SELECTED EXTRACT -
Question

Suppose $S$ and $S\prime$ are foci of the ellipse $\frac{x^2}{25}+\frac{y^2}{16}=1.$ If $P$ is a variable point on the ellipse and if $\Delta$ is the area (in sq. units) of the triangle $PSS\prime$ , then the maximum value of $\Delta$ is double of

• A. Minimum value of $\frac{2a^8+2b^4}{a^4{b}^2}\forall a,b\in R$
• B. Minimum value of $\frac{3a^8+3b^4}{a^4{b}^2}$ $\forall a,b\in R$
• C. $\frac{4a^8+4b^4}{a^4{b}^2}$ $\forall a,b\in R$
• D. $\frac{6a^8+6b^4}{a^4{b}^2}$ $\forall a,b\in R$

Answer 1

Answer: (B)

Given , $a^2=25$ and $b^2=16$
$\therefore e=\sqrt{1-\frac{b^2}{a^2}}=\sqrt{1-\frac{16}{25}}=\frac{3}{5}$
So, the coordinates of foci $S$ and $S^{\prime }$ are $(3,0)$ and $(-3,0)$ respectively.
Let, $P\left(5cos\theta ,4sin\theta \right)$ be a variable point on the ellipse.
Then, $\Delta =areaof\Delta PS{S}^{\prime }=\frac{1}{2}\left|\begin{array}{ccc}3& 0& 1\\ -3& 0& 1\\ 5cos\theta & 4sin\theta & 1\end{array}\right|=12sin\theta$
Since the value of $sin\theta$ lies between $-1$ and $1$
So, the maximum value of area of $\Delta PS{S}^{\prime }$ is $12$ sq. units
Also, $a^8+b^4\ge 2a^4{b}^2(since,A.M\ge G.M)$
$\Rightarrow \frac{3\left(a^8+b^4\right)}{a^4{b}^2}\ge 6$

TASK DETAILS - According to the answer in the text on the ellipse and the triangle formed with its foci, what are the coordinates of the two foci?

DATASET -

Calculations on the (1 1 0) surface of Ba-Mg-Au compound Ba2MgAu [P4/mmm] (5.7 Å thick) with GGA-PBEsol yield a density of states within about 0.2 eV of the Fermi level of 1.022 states/eV per atom.
With r²SCAN+SOC, we obtain for the (1 0 0) surface of Zn-Ga-Al compound Zn2Ga2Al3 [C2/m] (5.7 Å thick) (remark: doubtful) a density of states within about 0.2 eV of the Fermi level of 0.304 states/eV per atom.
Calculations on the La-Sc-In compound LaSc2In3 [P4/mmm] with r²SCAN+SOC yield a density of states within about 0.2 eV of the Fermi level of 0.592 states/eV per atom.
Calculations on the (1 0 1) surface of Pd-Ag-Zn compound PdAg4Zn5 [P4/mmm] (12.1 Å thick) with LDA yield a density of states within about 0.2 eV of the Fermi level of 0.295 states/eV per atom.
Calculations on the (110) surface of AgCu6 [Immm] (4.2 Å film) with LDA (remark: doubtful) yield a density of states within about 0.2 eV of the Fermi level of 0.351 states/eV per atom.
Calculations on Au2GaSb [I-42d] with GGA-PBEsol yield a density of states within about 0.2 eV of the Fermi level of 0.398 states/eV per atom.
With r²SCAN, we obtain for a (101) film of Fe2Co4CGe2 (about 12 Å thick ({111} on the underlying cubic axes), with Ir for the outermost Co) a density of states within about 0.2 eV of the Fermi level of 0.596 states/eV per atom, a spin polarisation near the Fermi level of -31.26 % and a largest spin moment on one atom of 2.721 μB.
Calculations on the (101) surface of Y5Cu4Al [P4/mmm] (10.1 Å film) with r²SCAN (remark: doubtful) yield a density of states within about 0.2 eV of the Fermi level of 0.796 states/eV per atom.
With r²SCAN, we obtain for the (0 1 0) surface of Ru-Cu-Al compound Ru3CuAl8 [Immm] (12.5 Å thick) a density of states within about 0.2 eV of the Fermi level of 0.186 states/eV per atom.
With r²SCAN, we obtain for the Co-Cu-Al compound CoCu5Al [R3m] a density of states within about 0.2 eV of the Fermi level of 0.404 states/eV per atom, a spin polarisation near the Fermi level of -28.02 % and a largest spin moment on one atom of 1.974 μB.
Calculations on a (100) film of Ru2Co3 (about 11 Å thick ({211} on the underlying cubic axes)) with HISS yield a density of states within about 0.2 eV of the Fermi level of 0.306 states/eV per atom, a spin polarisation near the Fermi level of -9.66 % and a largest spin moment on one atom of 2.137 μB.
With GGA-PBEsol, we obtain for the (001) surface of SnGe2 [Cmcm] (10.3 Å film, hydrogen-capped) a density of states within about 0.2 eV of the Fermi level of 0.076 states/eV per atom.
With HISS, we obtain for the (0 0 1) surface of scandium iron telluride Sc4FeTe [C2/c] (10.1 Å thick) a density of states within about 0.2 eV of the Fermi level of 0.617 states/eV per atom.
Calculations on the (10-10) surface of magnesium iridium antimonide Mg2Ir3Sb [P-3m1] (15.3 Å thick) with r²SCAN yield a density of states within about 0.2 eV of the Fermi level of 0.351 states/eV per atom.
With r²SCAN, we obtain for a U2N2Te(1 0 1) slab [I4/mmm] (11.0 Å thick) a density of states within about 0.2 eV of the Fermi level of 0.503 states/eV per atom, a spin polarisation near the Fermi level of 100 % and a largest spin moment on one atom of 1.714 μB.
With GGA-PBEsol, we obtain for the (1 1 0) surface of Rh-Co-Al compound RhCoAl2 [Fm-3m] (16.4 Å thick) a density of states within about 0.2 eV of the Fermi level of 0.396 states/eV per atom.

REPLY - $(3,0)$ and $(-3,0)$